I know what the problem is. If I change the "value" keyword ","params":[{"key":"info","value" in the message to "dummy_value", it parses correctly. That is why I have done the gsub. But the gsub doesn’t work. Well it does work, but it doesn’t fix this issue. The message only parses when I change the value in the message itself.

Has anybody seen this before?

Hey Stu,

there is an inconsistency in your data compared to the way how Elasticsearch handles it.

First, the simulate pipeline API only creates the JSON document, but does not try to index anything, which means not all the checks are run, only the conversion happens.

Let's take a look at the JSON document, specifically the params field

"params" : [
            {
              "key" : "info",
              "dummy_value" : {
                "features" : {
                   ...
                }
              }
            },
            {
              "key" : "token",
              "dummy_value" : "[FILTERED]"
            },
            {
              "key" : "last_update",
              "dummy_value" : "8b749dd0becc849c3ecc2b93bace9261"
            }
          ]

The dummy_value field is a string field in two cases, but an object field in one case. This confuses the indexing component, as it cannot properly assign a mapping due to changing data structures.

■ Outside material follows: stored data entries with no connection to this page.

Mg 9.427 6.247 -3.05
Te 4.758 1.787 -1.587
Te 7.907 4.526 -1.594
Te 10.991 -4.667 -1.47
Te 1.692 -1.643 -1.451
Te 10.983 1.677 -1.45
Te 10.992 -11.018 -1.443
Te 8.018 -7.975 -1.449
Te 4.68 -4.629 -1.382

You need to make sure, that those fields are always either a string or a complex JSON object (or just not index & make them searchable them at all, then this is fine as well).

--Alex

Thank you Alex.

With the help of support, we tweaked the gusub to only match the object field and not the string field and now it works:-

PUT _ingest/pipeline/gitlab_api_json_pipe
{
  "processors": [
    {
         "gsub": {
           "field": "message",
           "pattern": "value\":\\{",
           "replacement": "dummy_value\":\\{"

         },
         
         "json": {
          "field": "message",
          "add_to_root": true
        }
      },
    {
      "remove": {
        "field": "message"
      }
    }
    
  ]
}

This topic was automatically closed 28 days after the last reply. New replies are no longer allowed.